RELATED: Cold Calling Books Every Salesperson Must Read
Pillar KPI #2 – Meetings/Demos Booked
All right, calls are being made. Now it’s time to measure the effectiveness of those calls. If, say, 250 calls are made in a single day, your team should be booking at least 20 meetings, depending on your industry.
This is another pillar KPI. And the reason is simple — if your meetings/demos booked rate is abysmal, then something is broken. And you know what they say, “the squeaky wheel gets the grease.”
Once you know part of your funnel is broken, you can work on fixing it. On the other hand, if you find there’s a healthy meeting/demo booked rate, then you know you can scale sales activities.
Tip: You never want to scale a broken funnel. You have to fix the weakest link before investing in other areas. If prospecting activities (i.e. cold calls) are happening, but your team is not booking meetings, it’s time to take a sober look at things like scripts, tonality, urgency, etc.

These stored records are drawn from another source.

Relaxed crystal structures

SrMo2O6 (Pmma), relaxed in r2SCAN:
{"group": "Pmma", "cell": {"a": 9.15, "b": 5.533, "c": 5.428}, "sites": [["Sr", "2e", 0.25, 0, 0.1046], ["Mo", "4j", 0.0806, 0.5, 0.7466], ["O", "4g", 0, 0.2816, 0], ["O", "4h", 0, 0.2863, 0.5], ["O", "4k", 0.25, 0.2854, 0.7569]]}

SrMo2O6 (Pnma), relaxed in r2SCAN:
{"group": "Pnma", "cell": {"a": 11.003, "b": 7.554, "c": 5.6}, "sites": [["Sr", "4c", 0.051, 0.25, 0.5424], ["Mo", "8d", 0.1389, 0.9989, 0.0532], ["O", "8d", 0.9803, 0.0332, 0.221], ["O", "8d", 0.2275, 0.0384, 0.34], ["O", "4c", 0.1419, 0.25, 0.9834], ["O", "4c", 0.1315, 0.75, 0.1224]]}

SrMo2O6 (P4/m), relaxed in r2SCAN:
{"group": "P4/m", "cell": {"a": 12.283, "c": 3.852}, "sites": [["Sr", "1a", 0, 0, 0], ["Sr", "4j", 0.1898, 0.6542, 0], ["Mo", "2f", 0, 0.5, 0.5], ["Mo", "4k", 0.0827, 0.208, 0.5], ["Mo", "4k", 0.5723, 0.296, 0.5], ["O", "2e", 0, 0.5, 0], ["O", "4j", 0.085, 0.2033, 0], ["O", "4j", 0.5756, 0.291, 0], ["O", "4k", 0.2753, 0.7715, 0.5], ["O", "4k", 0.3454, -0.0081, 0.5], ["O", "4k", 0.8436, 0.4861, 0.5], ["O", "4k", 0.143, 0.0617, 0.5], ["O", "4k", 0.6417, 0.4324, 0.5]]}

SrMo2O6 (P21/c), relaxed in r2SCAN:
{"group": "P2_1/c", "cell": {"a": 5.687, "b": 11.664, "c": 7.68, "beta": 91.05}, "sites": [["Sr", "4e", 0.8896, 0.1829, 0.5627], ["Mo", "4e", 0.1508, 0.0556, 0.1751], ["Mo", "4e", 0.6064, 0.0541, 0.1832], ["O", "4e", 0.125, 0.1877, 0.2776], ["O", "4e", 0.6402, 0.1864, 0.2826], ["O", "4e", 0.3771, 0.9649, 0.3138], ["O", "4e", 0.8866, 0.9813, 0.3034], ["O", "4e", 0.3788, 0.0933, 0.9929], ["O", "4e", 0.872, 0.0932, 1.0078]]}

SrMo2O6 (P21/m), relaxed in r2SCAN:
{"group": "P2_1/m", "cell": {"a": 4.994, "b": 5.865, "c": 9.229, "beta": 104.86}, "sites": [["Sr", "2e", 0.3757, 0.25, 0.339], ["Mo", "2a", 0, 0, 0], ["Mo", "2e", 0.1048, 0.25, 0.6695], ["O", "2e", 0.2663, 0.25, 0.0714], ["O", "2e", 0.4341, 0.25, 0.6265], ["O", "2e", 0.7429, 0.25, 0.9498], ["O", "2e", 0.8706, 0.25, 0.4882], ["O", "4f", 0.0527, 0.0091, 0.781]]}

SrMo2O6 (P-1), relaxed in r2SCAN:
{"group": "P-1", "cell": {"a": 5.49, "b": 5.157, "c": 34.052, "alpha": 89.07, "beta": 90.39, "gamma": 90.58}, "sites": [["Sr", "2i", 0.9909, 0.8062, 0.1853], ["Sr", "2i", 0.4924, 0.7722, 0.277], ["Sr", "2i", 0.4943, 0.264, 0.366], ["Sr", "2i", 0.9981, 0.2548, 0.4552], ["Mo", "2i", 0.8424, 0.0084, 0.0373], ["Mo", "2i", 0.3424, 0.4857, 0.0371], ["Mo", "2i", 0.6301, 0.9704, 0.1001], ["Mo", "2i", 0.1334, 0.5126, 0.0998], ["Mo", "2i", 0.4548, 0.2855, 0.1882], ["Mo", "2i", 0.9916, 0.2761, 0.2769], ["Mo", "2i", 0.9946, 0.7645, 0.3652], ["Mo", "2i", 0.4982, 0.7546, 0.4562], ["O", "2i", 0.6531, 0.3125, 0.0166], ["O", "2i", 0.1535, 0.1843, 0.0164], ["O", "2i", 0.5522, 0.7873, 0.0521], ["O", "2i", 0.053, 0.7033, 0.0519], ["O", "2i", 0.9186, 0.2015, 0.0867], ["O", "2i", 0.418, 0.2843, 0.0867], ["O", "2i", 0.8344, 0.6992, 0.1202], ["O", "2i", 0.3286, 0.7863, 0.1209], ["O", "2i", 0.6701, 0.1324, 0.1581], ["O", "2i", 0.1854, 0.364, 0.1609], ["O", "2i", 0.5999, 0.5515, 0.2111], ["O", "2i", 0.3448, 1.0509, 0.2219], ["O", "2i", 0.1191, 0.5285, 0.2475], ["O", "2i", 0.8467, 0.0435, 0.2469], ["O", "2i", 0.2258, 0.1296, 0.3056], ["O", "2i", 0.757, 0.4123, 0.3054], ["O", "2i", 0.2291, 0.6256, 0.337], ["O", "2i", 0.7576, 0.909, 0.337], ["O", "2i", 0.1321, 1.0045, 0.3947], ["O", "2i", 0.8595, 0.5176, 0.3946], ["O", "2i", 0.6335, 1.0008, 0.4267], ["O", "2i", 0.3606, 0.5146, 0.4267], ["O", "2i", 0.7347, 0.6093, 0.4844], ["O", "2i", 0.264, 0.894, 0.4844]]}

SrMo2O6 (P4/mmm), relaxed in r2SCAN:
{"group": "P4/mmm", "cell": {"a": 3.871, "c": 7.794}, "sites": [["Sr", "1a", 0, 0, 0], ["Mo", "2h", 0.5, 0.5, 0.2616], ["O", "1c", 0.5, 0.5, 0], ["O", "1d", 0.5, 0.5, 0.5], ["O", "4i", 0, 0.5, 0.2464]]}

SrMo2O6 (Pbcn), relaxed in r2SCAN:
{"group": "Pbcn", "cell": {"a": 15.214, "b": 5.792, "c": 5.305}, "sites": [["Sr", "4c", 0, 0.2411, 0.25], ["Mo", "8d", 0.1692, 0.3243, 0.6701], ["O", "8d", 0.0948, 0.1025, 0.6083], ["O", "8d", 0.1065, 0.4366, 0.9756], ["O", "8d", 0.2408, 0.356, 0.3539]]}

SrMo2O6 (P1), relaxed in r2SCAN:
{"group": "P1", "cell": {"a": 5.571, "b": 5.175, "c": 33.557, "alpha": 90.11, "beta": 91.88, "gamma": 90.68}, "sites": [["Sr", "1a", 0.55, 0.74, 0.198], ["Sr", "1a", 0.084, 0.7035, 0.2871], ["Sr", "1a", 0.1076, 0.2165, 0.3772], ["Sr", "1a", 0.625, 0.2176, 0.467], ["Sr", "1a", 0.6851, 0.2505, 0.826], ["Sr", "1a", 0.1736, 0.2116, 0.7372], ["Sr", "1a", 0.1609, 0.7205, 0.647], ["Sr", "1a", 0.6429, 0.7189, 0.5572], ["Mo", "1a", -0.0974, -0.1699, 0.9088], ["Mo", "1a", 0.3511, -0.1708, 0.9074], ["Mo", "1a", 0.1728, 0.3148, 0.98], ["Mo", "1a", 0.6163, 0.3365, 0.9745], ["Mo", "1a", 0.4465, -0.1624, 0.049], ["Mo", "1a", 0.8864, -0.1833, 0.0437], ["Mo", "1a", 0.715, 0.3231, 0.1174], ["Mo", "1a", 0.1632, 0.3479, 0.1128], ["Mo", "1a", 0.0221, 0.2115, 0.1953], ["Mo", "1a", 0.5899, 0.2106, 0.2876], ["Mo", "1a", 0.6066, 0.7167, 0.376], ["Mo", "1a", 0.1251, 0.7176, 0.4681], ["Mo", "1a", 0.158, 0.7175, 0.8292], ["Mo", "1a", 0.6784, 0.7178, 0.7362], ["Mo", "1a", 0.6605, 0.2206, 0.6481], ["Mo", "1a", 0.1425, 0.2189, 0.5559], ["O", "1a", 0.1084, 0.026, 0.8687], ["O", "1a", 0.6205, 0.0074, 0.8843], ["O", "1a", 0.1363, 0.6073, 0.9386], ["O", "1a", 0.6263, 0.6197, 0.9357], ["O", "1a", 0.8961, 0.1336, 0.9481], ["O", "1a", 0.3773, 0.1057, 0.9456], ["O", "1a", 0.8949, 0.5227, 1.0058], ["O", "1a", 0.4083, 0.5424, 1.0096], ["O", "1a", 0.1674, 0.0225, 0.018], ["O", "1a", 0.6551, 0.043, 0.0138], ["O", "1a", 0.1627, 0.6336, 0.075], ["O", "1a", 0.6807, 0.6089, 0.0788], ["O", "1a", -0.0741, 0.1099, 0.0852], ["O", "1a", 0.4375, 0.1229, 0.0878], ["O", "1a", -0.05, 0.5235, 0.1552], ["O", "1a", 0.4357, 0.5077, 0.1396], ["O", "1a", 0.2203, 0.0654, 0.1618], ["O", "1a", 0.7122, 0.1312, 0.167], ["O", "1a", 0.192, 0.4399, 0.2242], ["O", "1a", 0.9429, 0.9682, 0.2295], ["O", "1a", 0.713, 0.4398, 0.2542], ["O", "1a", 0.4427, 0.9584, 0.2609], ["O", "1a", 0.8326, 0.0784, 0.3162], ["O", "1a", 0.3695, 0.3629, 0.3162], ["O", "1a", 0.8346, 0.5757, 0.3474], ["O", "1a", 0.368, 0.8603, 0.3479], ["O", "1a", 0.7485, 0.9589, 0.406], ["O", "1a", 0.4777, 0.4737, 0.4058], ["O", "1a", 0.2549, 0.9591, 0.4381], ["O", "1a", 0.9837, 0.4753, 0.4381], ["O", "1a", 0.3638, 0.5748, 0.4964], ["O", "1a", 0.8977, 0.8611, 0.4964], ["O", "1a", 0.8738, 0.6229, 0.8607], ["O", "1a", 0.3878, 0.5645, 0.8596], ["O", "1a", 0.0517, 0.4798, 0.7945], ["O", "1a", 0.3077, -0.0525, 0.7995], ["O", "1a", 0.542, 0.4676, 0.7633], ["O", "1a", 0.8143, 0.9502, 0.7692], ["O", "1a", 0.446, 0.8685, 0.7076], ["O", "1a", 0.9091, 0.5832, 0.7076], ["O", "1a", 0.4327, 0.365, 0.6761], ["O", "1a", 0.8999, 0.0802, 0.6766], ["O", "1a", 0.5197, 0.9772, 0.6181], ["O", "1a", 0.7906, 0.4617, 0.618], ["O", "1a", 0.0131, 0.9773, 0.5858], ["O", "1a", 0.284, 0.4615, 0.5858], ["O", "1a", 0.904, 0.3616, 0.5275], ["O", "1a", 0.3698, 0.0752, 0.5275]]}

SrMo2O6 (R-3), relaxed in r2SCAN:
{"group": "R-3", "cell": {"a": 13.271, "c": 8.123}, "sites": [["Sr", "9d", 0.5, 0, 0.5], ["Mo", "18f", 0.0773, 0.2839, 0.4224], ["O", "18f", 0.1147, 0.2284, 0.2248], ["O", "18f", 0.9155, 0.1365, 0.4304], ["O", "18f", 0.3165, 0.3342, 0.0317]]}

SrMo2O6 (C2/m), relaxed in r2SCAN:
{"group": "C2/m", "cell": {"a": 5.006, "b": 8.965, "c": 5.629, "beta": 95.34}, "sites": [["Sr", "2a", 0, 0, 0], ["Mo", "4h", 0, 0.3589, 0.5], ["O", "4i", 0.365, 0, 0.7246], ["O", "8j", 0.1901, 0.1863, 0.3092]]}

SrMo2O6 (P-1), no spin, relaxed in r2SCAN:
{"group": "P-1", "cell": {"a": 5.482, "b": 5.188, "c": 17.354, "alpha": 88.42, "beta": 81.32, "gamma": 90.73}, "sites": [["Sr", "2i", 0.1329, 0.7973, 0.2311], ["Sr", "2i", 0.5437, 0.7575, 0.4123], ["Mo", "2i", 0.8608, 0.97, 0.0614], ["Mo", "2i", 0.3634, 0.5188, 0.0612], ["Mo", "2i", 0.5964, 0.2774, 0.2363], ["Mo", "2i", 0.0425, 0.2605, 0.412], ["O", "2i", 0.1645, 0.2047, 0.0362], ["O", "2i", 0.6639, 0.2901, 0.0361], ["O", "2i", 0.0461, 0.699, 0.1009], ["O", "2i", 0.5398, 0.7895, 0.1021], ["O", "2i", 0.8414, 0.1268, 0.1765], ["O", "2i", 0.356, 0.3649, 0.1821], ["O", "2i", 0.7198, 0.5384, 0.2824], ["O", "2i", 0.4501, 0.0396, 0.3025], ["O", "2i", 0.2004, 0.5145, 0.3539], ["O", "2i", 0.9272, 0.0312, 0.3526], ["O", "2i", 0.2487, 0.1128, 0.4689], ["O", "2i", 0.7796, 0.3938, 0.4684]]}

Pillar KPI #3 – Proposals Sent
Another pillar KPI is the number of proposals sent to prospects. If your team has their cold-calling dialed-in, and they are booking qualified sales appointments, then they should be sending out proposals on a consistent basis.

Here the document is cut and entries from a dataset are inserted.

Ru 7.26 0.001 8.626
Ru 4.681 0.881 8.626
Ru 2.102 1.76 8.626
Ru 6.788 2.64 8.626
Ru 4.209 3.52 8.626
Ru 1.63 4.4 8.626
Ru 6.315 5.28 8.626
Ru 3.736 6.159 8.626
Ru 1.157 7.039 8.626
Ru 5.843 7.919 8.626
Ru 3.264 8.799 8.626
Ru 0.685 9.679 8.626
Ru 5.371 10.558 8.626
Ru 2.791 11.438 8.626
Ru 0.212 12.318 8.626
Ru 4.898 13.198 8.626
Ru 2.319 14.078 8.626
Ru 3.126 0.582 10.747
Ru 0.537 1.458 10.742
Ru 5.223 2.343 10.737
Ru 0.08 4.112 10.742
Ru 4.299 7.617 10.749
Ru 1.721 8.497 10.74
Ru 6.394 9.373 10.734
Ru 3.829 10.265 10.73
Ru 1.245 11.139 10.731
Ru 5.931 12.034 10.737
Ru 0.774 13.792 10.745
Ru 2.674 3.229 10.764
Ru 4.766 4.995 10.775
Ru 2.201 5.872 10.75
Ru 6.868 6.737 10.759
Ru 3.338 12.914 10.767
Ru 5.437 14.656 10.75
Ru 2.08 1.753 12.849
Ru 6.726 2.639 12.816
Ru 3.29 8.824 12.848
Ru 0.638 9.646 12.813
Ru 5.45 10.548 12.827
Ru 2.81 11.458 12.828
Ru 0.255 12.324 12.846
Ru 4.684 0.913 12.875
Ru 4.29 3.517 12.876
Ru 1.659 4.428 12.852
Ru 6.308 5.275 12.902
Ru 1.166 7.036 12.878
Ru 5.875 7.962 12.877
Ru 4.859 13.178 12.86
Ru 2.31 14.051 12.921
Ru 6.97 14.926 12.863
Ru 3.757 6.139 12.961
Ru 3.105 0.636 14.921
Ru 0.377 1.436 14.906
Ru 2.709 3.22 14.891
Ru 0.157 4.025 14.889
Ru 4.287 7.722 14.922
Ru 1.698 8.526 14.926
Ru 3.968 10.372 14.863
Ru 1.271 11.061 14.869
Ru 6.011 11.988 14.938
Ru 2.219 5.842 15.021
Ru 6.908 6.788 15.044
Ru 0.727 13.786 15.007
Ru 5.377 14.638 14.955
Ru 4.828 5.093 15.409
Ru 3.184 12.94 15.504
Zr 5.138 2.23 16.623
Zr 6.751 9.541 16.688
Si 3.119 4.468 16.896
Si 6.832 4.938 16.88
Si 1.228 7.199 16.895
Si 4.754 11.738 16.867
Si 1.229 12.195 16.853
Si 6.792 14.937 16.889
Si 5.15 7.148 16.983
Zr 1.533 2.174 17.117
Zr 3.057 9.457 17.106
Si 3.191 14.821 17.08
Si 5.207 0.005 18.747
Si 6.846 3.022 18.731
Si 1.228 10.509 18.724
Si 3.369 2.957 18.801
Si 6.826 7.456 18.83
Si 4.985 10.346 18.772
Zr 6.706 12.754 18.817
Si 1.285 14.901 18.813
Zr 5.037 5.233 18.906
Zr 1.405 5.259 18.913
Si 3.2 7.345 18.882
Zr 3.122 12.729 18.852
Zr 1.468 2.103 20.646
Zr 3.138 9.58 20.648
Si 1.272 11.911 20.644
Zr 5.126 2.097 20.691
Si 3.244 4.395 20.701
Si 6.863 4.393 20.685
Si 1.375 7.408 20.681
Si 5.001 7.408 20.683
Zr 6.784 9.585 20.679
Si 4.935 11.872 20.651
Si 3.086 14.887 20.667
Si 6.712 14.889 20.664
Si 3.28 2.883 22.527
Si 6.913 2.892 22.53
Zr 1.415 5.246 22.512
Zr 5.046 5.244 22.523
Si 3.197 7.417 22.529
Si 6.829 7.413 22.526
Si 1.326 10.396 22.511
Si 4.958 10.377 22.515
Zr 3.104 12.719 22.5
Zr 6.735 12.721 22.498
Si 1.261 14.893 22.508
Si 4.894 14.886 22.511
Zr 1.471 2.07 24.365
Zr 5.103 2.07 24.365
Si 3.241 4.422 24.365
Si 6.874 4.422 24.365
Si 1.375 7.396 24.365
Si 5.007 7.396 24.365
Zr 3.159 9.548 24.365
Zr 6.792 9.548 24.365
Si 1.297 11.9 24.365
Si 4.93 11.9 24.365
Si 3.063 14.875 24.365
Si 6.696 14.875 24.365
Si 3.277 2.897 26.204
Si 6.91 2.897 26.204
Zr 1.415 5.249 26.204
Zr 5.047 5.249 26.204
Si 3.199 7.401 26.204
Si 6.832 7.401 26.204
Si 1.333 10.376 26.204
Si 4.966 10.376 26.204
Zr 3.103 12.727 26.204
Zr 6.736 12.727 26.204
Si 1.255 14.879 26.204
Si 4.888 14.879 26.204
Zr 1.471 2.07 28.042
Zr 5.103 2.07 28.042
Si 3.241 4.422 28.042
Si 6.874 4.422 28.042
Si 1.375 7.396 28.042
Si 5.007 7.396 28.042
Zr 3.159 9.548 28.042
Zr 6.792 9.548 28.042
Si 1.297 11.9 28.042
Si 4.93 11.9 28.042
Si 3.063 14.875 28.042
Si 6.696 14.875 28.042

Ru 5.655 1.2 3.249
Ru -1.371 5.671 3.25
Ru 3.312 5.671 3.25
Ru 0.97 1.199 3.252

Look – even with hot leads that are ultra-qualified, not everyone is going to buy. Nothing is certain in the game of sales. But if you have good product-market fit, and you position your offer correctly, then your prospects will want a proposal.
How many proposals are you sending out? This KPI should run at least 50% on meetings; or you should be sending out five proposals for every 10 meetings/demos you hold. Ideally this number would be closer to 80-90%, especially if you’re following the B.A.N.T. qualification method and selling to C-level decision-makers.

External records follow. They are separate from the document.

Ga 6.771 2.621 11.592
O 11.91 0.682 11.821
O 9.229 6.243 11.772
Ga 12.814 8.339 11.95
Ga 9.673 7.972 11.976
In 0.658 1.899 12.09
O 6.306 7.434 12.122
O 7.586 4.144 12.237
Ga 6.751 9.218 12.212
Zn 5.165 0.116 12.343
O 2.167 0.525 12.251
O 3.322 7.845 12.266
In 3.631 9.895 12.42
O 2.035 3.631 12.623
In 11.847 11.782 12.561
Ga 9.47 4.638 12.668
O 6.486 1.324 12.823
O 4.588 4.778 12.813
In 0.23 4.791 12.909
O 12.663 6.798 12.875
O 12.582 9.851 12.986

A periodic cell (Ga24HIn24O96Zn24, charge +1), relaxed in HSE06:
169
Lattice="13.0541 0 0 0 13.0541 0 0 0 13.0541" pbc="T T T"
O 11.193 4.321 0.191
O 9.874 1.943 0.307
O 4.323 11.828 0.272
In 4.69 6.829 0.391
O 10.007 11.761 0.462
O 7.206 10.287 0.643
O 9.655 8.213 0.772
Zn 3.695 3.441 0.93
Zn 6.69 4.591 0.968
In 2.485 12.638 1.01
O 0.041 2.374 1.111
O 0.265 12.197 1.066
Ga 11.29 2.775 1.241
O 4.747 9.232 1.222
O 2.195 10.047 1.175
Zn 9.504 0.323 1.388
O 8.756 4.891 1.366
In 9.116 10.135 1.368
O 3.03 1.604 1.63
Ga 0.427 10.164 1.557
Zn 6.648 1.685 1.701
O 6.253 6.324 1.688
Zn 12.274 6.984 1.71
O 0.369 5.279 1.938
O 3.066 7.043 1.922
In 5.584 11.076 1.877
O 5.66 3.306 2.012
Zn 9.348 6.691 1.957
Ga 3.193 8.867 2.186
O 12.881 8.627 2.403
O 5.737 0.118 2.486
O 2.825 4.24 2.569
O 11.009 0.473 2.72
O 8.287 1.143 2.681
Ga 1.984 5.853 2.734
Ga 12.604 12.743 2.721
In 1.552 2.482 2.796
O 3.18 12.127 2.891
O 10.968 3.276 2.99
Zn 9.179 4.26 3.129
O 10.996 6.373 3.107
O 10.002 10.125 3.215
Zn 4.075 0.771 3.292
O 0.088 11.053 3.338
Ga 6.622 6.451 3.448
Zn 4.558 3.905 3.546
O 6.879 10.942 3.553
O 8.423 6.134 3.731
O 0.708 0.649 3.818
In 12.388 4.772 3.799
O 3.366 9.069 3.937
In 11.904 9.376 4.03
O 6.314 8.103 4.137
In 7.026 13.038 4.146
In 9.918 1.546 4.153
Zn 1.809 12.019 4.164
O 3.612 2.33 4.336
O 5.199 5.616 4.338
O 1.054 6.176 4.305
O 0.684 3.258 4.583
O 9.062 3.346 4.805
Ga 9.463 10.947 4.767
Ga 6.683 9.717 4.911
O 8.979 12.722 4.888
In 10.001 6.518 5.126
In 4.5 7.671 5.12
Zn 13.014 1.643 5.446
Zn 2.275 9.643 5.419
O 6.952 1.798 5.509
O 0.425 8.917 5.49
O 5.298 12.747 5.45
O 11.45 5.109 5.617
O 10.835 8.365 5.587
O 11.146 10.932 5.621
Ga 1.228 7.216 5.788
O 8.272 9.985 5.788
O 2.38 11.487 5.916
O 11.163 1.41 6.01
In 2.596 2.942 6.05
O 5.209 9.636 6.019
Ga 7.883 3.245 6.174
O 3.255 4.87 6.346
Zn 5.097 5.044 6.318
O 2.834 7.934 6.283
H 8.809 0.123 6.54
Ga 5.585 1.141 6.517
Zn 4.374 11.397 6.475
Zn 10.999 12.514 6.643
Zn 12.092 9.53 6.748
O 6.844 4.566 6.782
O 1.325 1.32 6.895
O 8.959 6.907 6.87
Zn 9.302 8.787 6.92
O 5.412 6.948 7.057
O 4.209 2.126 7.197
Zn 1.21 12.411 7.215
In 12.492 4.776 7.306
O 9.242 0.201 7.418
O 0.742 6.468 7.398
Ga 10.427 1.892 7.758
O 8.929 3.016 7.778
O 1.244 3.772 7.772
In 7.273 6.407 7.845
O 12.406 12.318 7.867
Zn 2.457 5.41 8.006
In 5.015 8.792 8.048
O 6.258 0.763 8.217
O 4.815 10.872 8.325
O 11.726 3.096 8.37
O 12.637 9.23 8.545
Ga 1.281 2.163 8.641
O 9.722 9.726 8.634
O 7.027 8.476 8.733
O 2.034 11.663 8.739
Zn 7.947 0.182 8.904
Zn 12.949 7.258 9.046
O 11.824 5.72 9.107
O 3.294 8.484 9.119
In 4.696 1.692 9.189
O 10.534 0.922 9.427
Ga 8.479 3.646 9.466
O 7.54 5.199 9.536
In 1.747 9.771 9.457
Ga 8.092 9.751 9.521
Ga 11.247 9.801 9.647
Ga 12.101 12.967 9.579
O 7.438 11.491 9.669
O 0.59 0.926 9.836
O 2.778 2.253 9.784
O 2.969 5.5 9.82
Ga 5.576 11.41 9.853
Ga 11.633 4.14 9.961
O 8.054 1.969 10.353
O 0.912 8.063 10.527
O 11.729 11.361 10.473
In 2.409 12.688 10.453
O 4.618 12.929 10.464
O 5.294 3.02 10.624
Zn 2.92 7.237 10.551
O 9.964 3.738 10.688
O 11.166 8.525 11.012
O 12.898 3.628 11.132
In 3.464 4.013 11.104
In 10.095 1.668 11.331
Zn 7.3 6.052 11.276
O 8.411 9.185 11.289
O 5.475 10.169 11.26
O 2.207 10.751 11.256
Ga 6.777 2.626 11.601
O 11.915 0.671 11.791
O 9.229 6.254 11.775
Ga 12.822 8.343 11.943
Ga 9.676 7.979 11.976
In 0.648 1.905 12.089
O 6.318 7.436 12.138
Relaxed structures: amorphous SiO2/HfO2 with an oxide layer of 75% Ho and 25% Mo

Each slab has the added oxide between SiO2 below and HfO2 above. Learned potentials melted, quenched and relaxed it. DFT then relaxed only its middle, for up to 12 steps.

A slab (Hf24Ho6Mo2O111Si24), relaxed in r2SCAN:
167
Lattice="10.5 0 0 0 10.5 0 0 0 30" pbc="T T F"
O 2.17 0.05 5.444
O 9.89 1.242 5.404
O 4.675 0.869 5.469
O 7.197 1.579 5.646
O 4.207 8.718 5.806
O 5.341 3.475 5.925
Si 0.76 0.581 6.097
Si 3.661 10.243 6.074
Si 5.706 1.906 6.189
O 4.379 6.017 6.183
O 2.787 3.875 6.286
Si 8.631 1.666 6.397
Si 4.265 4.461 6.638
Si 4.683 7.5 6.796
O 0.191 9.733 6.803
O 1.183 1.843 7.022
O 8.65 3.185 6.986
O 0.354 4.46 6.954
O 6.298 7.531 7.058
Si 1.56 3.396 7.233
O 8.454 5.859 7.361
O 8.646 0.603 7.639
Si 9.352 4.511 7.59
O 3.704 10.429 7.699
O 5.608 1.663 7.806
Si 7.62 7.162 7.945
O 8.622 8.437 7.942
Si 9.533 9.768 7.946
O 3.813 7.754 8.152
O 4.452 4.374 8.263
Si 4.726 0.668 8.729
O 2.054 3.38 8.779
O 9.582 4.357 9.186
Si 3.585 3.454 9.318
O 10.101 10.001 9.424
O 7.309 6.737 9.454
O 5.271 9.854 9.464
Si 4.263 8.51 9.62
O 3.985 1.826 9.689
O 9.078 1.855 10.148
Si 9.011 3.445 10.418
O 2.992 8.92 10.51
Si 10.043 0.622 10.603
O 3.762 4.324 10.622
O 5.219 7.606 10.596
O 7.449 3.787 10.82
O 0.993 1.165 10.917
Si 6.768 7.22 10.89
O 0.034 7.954 11.526
O 7.766 8.352 11.494
O 9.942 3.78 11.703
Ho 2.768 0.784 11.834
O 9.403 10.343 11.918
O 6.779 6.039 11.974
Ho 2.059 7.713 12.126
Si 9.249 8.724 12.062
O 4.985 0.082 12.194
Si 3.754 4.394 12.242
Si 6.843 4.444 12.192
O 2.855 3.115 12.704
O 5.345 4.016 12.653
O 3.162 5.818 12.683
O 9.586 5.997 13.016
O 1.991 9.669 13.06
Si 9.574 4.37 13.158
O 7.936 4.061 13.373
O 9.288 8.453 13.776
Mo 5.112 0.458 13.883
O 6.502 1.51 14.129
O 3.534 1.206 14.169
Si 9.937 6.976 14.223
O 0.149 4.019 14.282
O 1.016 7.415 14.435
O 0.492 1.453 14.523
Ho 2.066 3.071 14.706
Ho 0.682 9.762 14.692
O 5.082 9.444 14.877
O 9.62 6.229 15.632
O 9.082 0.329 15.686
Si 9.891 1.78 15.709
O 4.285 3.49 15.699
O 8.728 2.919 15.841
Ho 6.402 2.976 15.798
O 2.533 9.757 16.055
O 6.995 5.049 16.208
O 7.211 8.108 16.448
O 2.191 4.598 16.49
O 5.267 0.878 16.575
Ho 1.278 6.587 16.558
Mo 4.181 9.771 16.662
O 0.431 1.979 16.948
Hf 8.857 4.765 16.904
Si 3.699 4.213 17.024
O 4.578 8.127 17.02
O 10.162 8.541 16.983
Hf 8.359 9.537 17
Hf 6.196 6.647 17.374
O 4.45 5.543 17.518
O 10.454 5.639 18.014
O 6.576 2.905 18.095
O 3.728 3.065 18.253
O 7.972 5.984 18.299
O 1.998 7.591 18.311
O 6.922 10.272 18.446
O 3.973 10.373 18.432
O 9.187 3.347 18.513
O 9.425 10.476 18.612
Hf 5.476 1.393 18.703
O 1.348 10.41 18.655
Hf 0.226 1.737 18.947
Hf 0.335 8.749 18.951
O 1.081 3.656 19.348
O 6.1 7.401 19.255
Si 0.201 5.03 19.501
Hf 7.797 3.317 19.996
Hf 2.947 3.277 20.146
Hf 2.913 7.002 20.116
Hf 8.08 10.474 20.115
Hf 7.577 6.582 20.175
Hf 2.757 10.299 20.16
O 6.776 1.548 20.308
O 1.208 5.987 20.269
O 9.021 8.506 20.281
O 1.689 1.59 20.388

Tip: Create urgency around your proposals to close more deals. Get the proposal into your prospect’s hands within 24 hours of your meeting. Then remind them they have a real problem that needs solving, and every day that passes without your product or service is costing them.
RELATED: How to Create Urgency in Sales
Pillar KPI #4 – Conversion Rate / Client Acquisition Rate
At this point, you’re making calls, setting appointments, sending proposals. So what’s left but to close deals and drive massive revenue?
Your conversion rate is a key performance indicator that signals a healthy sales system. In other words, if your team is converting leads into buyers, your system is working as it should. If you’re not converting, then you must reverse engineer your funnel and find out exactly where the choke-point or weakest link is.
For conversions, you should aim for somewhere between 5-10% of cold prospects converting into buyers. In some industries, this will be much lower; in other industries, you might see this number even higher.
Tip: Your sales team will focus on whatever they are being measured on, especially if they have a constant reminder of it. So be sure to print out and post your KPIs in a common area where the whole team can see them.
RELATED: 7 Ways to Close Sales Without Being Pushy
Final Words on KPIs in Sales
Tracking something is always better than tracking nothing. So even if you aren’t tracking all of these pillar KPIs, be sure you’re measuring at least some performance indicators. And once you are tracking and measuring, be sure you visit these numbers at the close of every week, month, and quarter. Armed with this data, you can make wise business decisions on next best moves.
Hopefully this article on Pillar KPIs has inspired you to open a fresh Excel or Google Sheets spreadsheet and go to town. Just be sure that you don’t make uniform KPIs across your entire sales team. Your junior sales guys won’t be hitting the same numbers as your seasoned sales veterans. So make sure you account for this as you set your KPIs.
And with that — get out there and measure your success!